■ TEXT SHOWN
--- START ---
4. List two general directions taken by avant guarde artists in response to the turmoil:
                                   
      a. They criticized political and social institutions.
      b. Others withdrew from society and concentrated their attention on art as a unique activity, separate from society at large.
 
 

EXPRESSIONISM IN EARLY 20TH CENTURY EUROPE

1. What is meant by the term “Expressionism”?
Art that is the result of the artist’s unique inner or personal vision and often has an emotional dimension.
 
2. List three movements classified as expressionist:
      a. Fauvism                    
      b. German Expressionism/Die Brücke
      c. German Expressionism/Der Blaue Reiter
 
3. In what year was the exhibition held in which the name "Fauve" was coined?
1905
 
      What did it mean?
      Wild beasts,” referring to the shockingly bright colors.
 
4. Name two Fauve painters.
      a. Henri Matisse                                     b. André Derain
     
      Describe the characteristics that Fauve paintings have in common.
      Color was liberated from its descriptive function and used for both expressive and structural ends. Color was most responsible for pictorial coherence and the primary conveyor of meaning. They combined outward expressionism, in the form of a bold release of internal feelings through wild color and powerful, even brutal, brushwork, and inward expressionism, awakening the viewer’s emotions by these devices.
5. Name two artists who belonged to Die Brücke (The Bridge).
 
      a. Ernst Ludwig Kirchner                                 b. Emil Nolde
                      
      Why did they select the name Die Brücke? What did it signify?
--- END ---
According to the study guide on early 20th century art, in what year was the exhibition held in which the name "Fauve" was coined?

■ DATA PROVIDED
--- START ---
Properties predicted by machine learning for known or invented materials

With ML-r2SCAN meta-GGA, we obtain for the YB₂/Si(110) interface, with Hf segregated at the interface an interfacial energy of 0.47 J/m^2. With ML-r2SCAN meta-GGA, we obtain for the RhSn/AlGaSb₂(110) interface an interfacial energy of 0.43 J/m^2. Calculations on the FePt/BP(001) interface with ML-r2SCAN meta-GGA yield an interfacial energy of 1.51 J/m^2. Calculations on the Sc₃Si₅/InAs(100) interface with ML-r2SCAN meta-GGA yield an interfacial energy of 0.21 J/m^2. Calculations on the PtSn/6H-SiC(0001) interface with ML-r2SCAN meta-GGA yield an interfacial energy of 1.35 J/m^2. With ML-r2SCAN meta-GGA, we obtain for Re2P on AlN(10-10) an interfacial energy of 2.45 J/m^2. Calculations on the YC₂/ZnS(110) interface with ML-r2SCAN meta-GGA yield an interfacial energy of -0.92 J/m^2. Calculations on Gd on GaAs(110) with ML-r2SCAN meta-GGA yield an interfacial energy of -3.41 J/m^2. With ML-r2SCAN meta-GGA, we obtain for the LaRh₂/InAlAs₂(110) interface an interfacial energy of -0.10 J/m^2. Calculations on PdGe on ZnO(000-1) with ML-r2SCAN meta-GGA yield an interfacial energy of 1.30 J/m^2. With ML-r2SCAN meta-GGA, we obtain for the PtBi/6H-SiC(000-1) interface an interfacial energy of 0.78 J/m^2. With ML-r2SCAN meta-GGA, we obtain for the LaCu₂/InGaP₂(110) interface an interfacial energy of -1.38 J/m^2. With ML-r2SCAN meta-GGA, we obtain for the Hf₃Rh₅/GaAs(110) interface an interfacial energy of 0.82 J/m^2. With ML-r2SCAN meta-GGA, we obtain for the RhPb₂/SiGe(100) interface an interfacial energy of 0.30 J/m^2. With ML-r2SCAN meta-GGA, we obtain for the YB₁₂/InAlP₂(001) interface an interfacial energy of 1.30 J/m^2. Calculations on the CuZn/H-terminated diamond(100) interface with ML-r2SCAN meta-GGA yield an interfacial energy of 1.30 J/m^2. Calculations on ScGa3 on β-Ga2O3(001) with ML-r2SCAN meta-GGA yield an interfacial energy of -0.72 J/m^2. Calculations on the VCoSi/ZnO(10-10) interface with ML-r2SCAN meta-GGA yield an interfacial energy of 1.83 J/m^2. With ML-r2SCAN meta-GGA, we obtain for the ReSi/ZnO(0001) interface an interfacial energy of -0.59 J/m^2. With ML-r2SCAN meta-GGA, we obtain for the ScRh₃/AlAs(001) interface an interfacial energy of 0.03 J/m^2. Calculations on the TiGa₃/O-terminated diamond(111) interface with ML-r2SCAN meta-GGA yield an interfacial energy of -5.00 J/m^2. Calculations on the NiGa/AlGaN₂(000-1) interface with ML-r2SCAN meta-GGA yield an interfacial energy of 1.73 J/m^2. With ML-r2SCAN meta-GGA, we obtain for Ti3Ga on InAlAs2(001) an interfacial energy of 0.10 J/m^2. Calculations on TiAl3 on InGaAs2(110) with ML-r2SCAN meta-GGA yield an interfacial energy of 0.98 J/m^2.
--- END ---
■ EXPECTED ANSWER
1905